Corporate tax credits “designed to catalyze private investment in clean energy, transport, and manufacturing” represent the single largest allocation component, totalling over $200 billion. The IRA also offers significant incentives aimed at individuals and families, with the White House estimating households can save more than $1,000 annually through clean energy and electric vehicle tax credits.

In addition, through provisions described as a “sleeping giant”of the legislation, the IRA also provides the increasingly active Department of Energy Loan Programs Office with $11.7 billion in funding, as well as significantly larger lending capacity, including:

  • expanding the Innovative Clean Energy Program with an additional $40 billion of loan authority, per Section 1703 of the Energy Policy Act of 2005;
  • creating a new Energy Infrastructure Reinvestment Program, with $5 billion of capital that can be “leveraged for up to $250 billion in commitment authority for loan guarantees”; and
  • enhancing the Advanced Technology Vehicles Manufacturing Loan Program by providing credit subsidy authority of up to $40 billion.

Through these initiatives and others, the IRA is expected to represent “the single largest investment in climate and energy in American history.”

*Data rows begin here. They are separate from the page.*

TiMn₄Fe₃O₁₂ (space group Im-3) / PBE+U / largest spin moment on one atom: 3.710 μB
Ti₃SiO₈ (space group C2/m), on the lattice of Ge3SiO8 / r²SCAN / calculated smallest direct gap: 2.030 eV
Zr₂Mo₅CrN₈ (space group P2/m), +3.6% biaxial strain in the (001) plane / PBEsol / longest distance from Zr to its first shell of neighbours: 2.296 Å / strain normal to the (001) plane: -1.798 %
CoTe (cobalt(II) telluride) (space group P6₃/mmc) / PBE / density of states within about 0.2 eV of the Fermi level: 0.859 states/eV per atom / mean Fermi velocity: 3.481 10⁵ m/s
V2Pb2O6F (space group P1) / r²SCAN / largest spin moment on one atom: 0.990 μB
Zr2Ga3Al3 (space group I-4m2) / PBE (remark: doubtful: it includes the strain energy of another functional's geometry) / energy of formation: -0.48 eV/atom
Ta₃NbO₁₀ (space group Pm), at 20 GPa / PBE / mean electron mass: 0.52 m_e
Ba₃CdF₈ (space group Pm-3m) / PET-MAD-S 1.6 (machine-learned potential) (remark: without LO-TO splitting) / top optical phonon: 340 cm-1
Ti₂Nb₃CrN₆ (space group P3m1) / rev-vdW-DF2 / net moment: 0.17 μB/atom
HgCd₃S₄ (space group Cm) / PBE / mean electron mass: 0.08 m_e
K3Cl2Br (space group P-3m1), +2% biaxial strain in the (0001) plane / PBE0 / calculated smallest direct gap: 6.738 eV
B20 iron monosilicide / PBEsol / volume: 10.8 Å³/atom
In₅GaP₂Sb₄ (space group Cm), +1% biaxial strain in the (001) plane / PBE / longest distance from In to its first shell of neighbours: 2.913 Å / strain normal to the (001) plane: -0.622 %
TaSTe (space group R3m) / PBE+D3(BJ) / volume: 21.9 Å³/atom
hcp silver (space group P6₃/mmc), +0.75% biaxial strain in the (11-20) plane / SevenNet-0 (machine-learned potential) / energy relative to the unstrained cell: 0.564 meV/atom / mean in-plane stress, positive in tension: 0.669 GPa
LaLuSe₃ (space group P2₁/m) / PBEsol+D3(BJ) (remark: doubtful: it relaxed to a cell whose proportions differ from the given one's by over 8%) / energy of formation: -1.88 eV/atom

Computed values

Compound  Symmetry  Theory  Result
Cr4RhIr3  Pmma  DFT (r2SCAN)  calculated band gap E_g 0.00 eV
YRh3H6  R32  hybrid DFT (HSE06)  calculated band gap E_g 0.00 eV
CsTlAg2Br6  R3  r²SCAN+rVV10  calculated band gap E_g 0.36 eV
Bi(NO3)3  P21/c  r²SCAN+rVV10  electron effective mass m* (in-plane) 4.8 mₑ; conduction-band density-of-states effective mass 11 mₑ; N_C (300 K) 8.7e+20 per cm³; energy difference between the first and second conduction bands 0.00 eV; hole mass 8.6 mₑ; in-plane effective mass of holes 6.3 mₑ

U.S., G7 Plan to ‘Cap’ Russian Oil Revenue Hits Delays

By Lev Breydo

In response to Russia’s “unprovoked and unjustified” war against Ukraine, the U.S. has led a plurality of advanced economies in unleashing an “unprecedented” sanctions regime upon the aggressor. Yet Russia has nonetheless fueled its war machine through hydrocarbons—with revenues buttressed by “record” prices driven by the conflict, estimated to total as much as $1 billion per day.

This state of affairs has created a policy quandary. On the one hand, senior U.S. and European officials have recognized the importance of limiting Russia’s financial wherewithal to wage war. Yet, the most obvious solution—an embargo on Russian oil, as originally proposed by the EU—risks “significantly rais[ing] oil prices globally.”

The Group of 7 advanced economies adopted a novel solution to square this critical circle: a so-called “price cap” on Russian oil. In essence, the cap would set a maximum price—below then-prevailing market rates, but slightly above production cost—at which Russian oil could change hands. The mechanism would operate by prohibiting “shipping, financing and insuring” Russian oil not sold below the specified level in compliance with the cap.

Though initially scheduled to go into effect December 5, the cap timeline may be delayed due to complex implementation questions, as well as domestic and global politics, including the upcoming U.S. midterm elections. The World Bank has also stressed that the “untested” price cap mechanism needed the participation of large emerging markets to be effective.

Setting the specific price level has also proved challenging, though U.S. Treasury Secretary Janet Yellen indicated that “the $60-a-barrel range would likely be sufficient to reduce Moscow’s energy revenues while allowing profitable production.”